Discussion Intel current and future Lakes & Rapids thread

Page 235 - Seeking answers? Join the AnandTech community: where nearly half-a-million members share solutions and discuss the latest tech.

jpiniero

Lifer
Oct 1, 2010
14,584
5,206
136
So help me to understand. What's the point of using the big+little approach on desktops? I can see why mobile devices use it due to greater power efficiency and what not, but not for desktops. I suppose they don't think they can put 16 big cores on a single die perhaps?

Mainstream desktop has been derived from mobile, so whatever mobile gets, mainstream desktop does too.

Intel has abandoned HEDT for the time being and is barely supplying DIY as it is... not sure it would be worth the effort to do a dual CPU chiplet.
 

DrMrLordX

Lifer
Apr 27, 2000
21,617
10,826
136
@Carfax83

No idea why Intel is using Gracemont cores in Alder Lake-S, but that's the word on the street. It'll be awhile before actual product appears on the market - probably Q4 2021.
 
  • Like
Reactions: spursindonesia

Exist50

Platinum Member
Aug 18, 2016
2,445
3,043
136
That's how it's been... S has been H but in socketed form. Except H is gone with Alder Lake and replaced with P.

Not always true. 10c Comet Lake S is not used for mobile, nor have we heard rumors about Rocket Lake S. It's quite plausible that the 8+8 Alder Lake S die is only used for desktop. If the P rumor is correct (15-45W TDP), then 8+8 on 10nm seems too power hungry.

========================================================================

Exercise:
Using the forum thread on Intel's current and future Lakes and Rapids, answer these short questions.
(a) According to jpiniero, what has mainstream desktop been derived from?
(b) In which quarter and year does DrMrLordX think the actual product will probably appear on the market?
(c) What TDP range does Exist50 give for the P rumor?

Data segment:

========================================================================

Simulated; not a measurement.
{"formula": "EuMnOS", "space_group": "P6_3mc", "property": "a calculation that gave no result", "of": {"calculation": "magnetocrystalline anisotropy", "settings": {"functional": "r2SCAN", "self-consistent": true}}, "method": {"name": "magnetocrystalline anisotropy, for the crystal as relaxed in r²SCAN", "program": "dft"}, "notes": ["The remaining notes are on the crystal's structure and ground state.", "r²SCAN can make the volume of a compound of divalent Eu 5% too small.", "r²SCAN puts europium's filled 4f states too high, so the real gap may be much wider than r²SCAN's.", "r²SCAN can choose the wrong magnetic order, or give one to a crystal that really has none."], "caution": "The crystal's structure or ground state is in some doubt; see the notes after the results.", "structure": {"cell": {"a": 3.913, "c": 11.362}, "sites": [["Eu", "2b", "1/3", "2/3", 0], ["Mn", "2a", 0, 0, 0.2365], ["O", "2a", 0, 0, 0.0662], ["S", "2b", "1/3", "2/3", 0.3135]], "relaxed_in": "r²SCAN", "starting_structure": "a calculated one from the Alexandria database"}, "ground_state": {"method": "r²SCAN", "program": "dft", "energy_above_hull_meV_per_atom": 0, "magnetic_order": "antiferromagnetic", "kind_of_order_is_decided_in_this_method": false}, "notes_on_the_results": {"notes": ["The anisotropy is not settled, since the spins' response to spin–orbit coupling comes out unstable. An unstable response may be the method's fault, or the calculated collinear order may be no minimum.", "The remaining notes are on the crystal's structure and ground state.", "The magnetic order is undecided, since the states that were compared may fill their orbitals differently.", "In its magnetic order, a distortion shifts atoms by up to 0.03 Å, which is averaged out in the structure that is given."]}, "run_times": {"this_calculation": ["r²SCAN single point with force-theorem magnetic anisotropy, stopped by an error, 3 runs (16 atoms, 48 k-points, spin-polarised): 1.9 to 2.4 min each on 16 vCPUs (Intel Xeon), summing to 6.3 min."]}}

========================================================================

Finished task:
(a) Mobile.
(b) Q4 2021.
(c) 15-45W.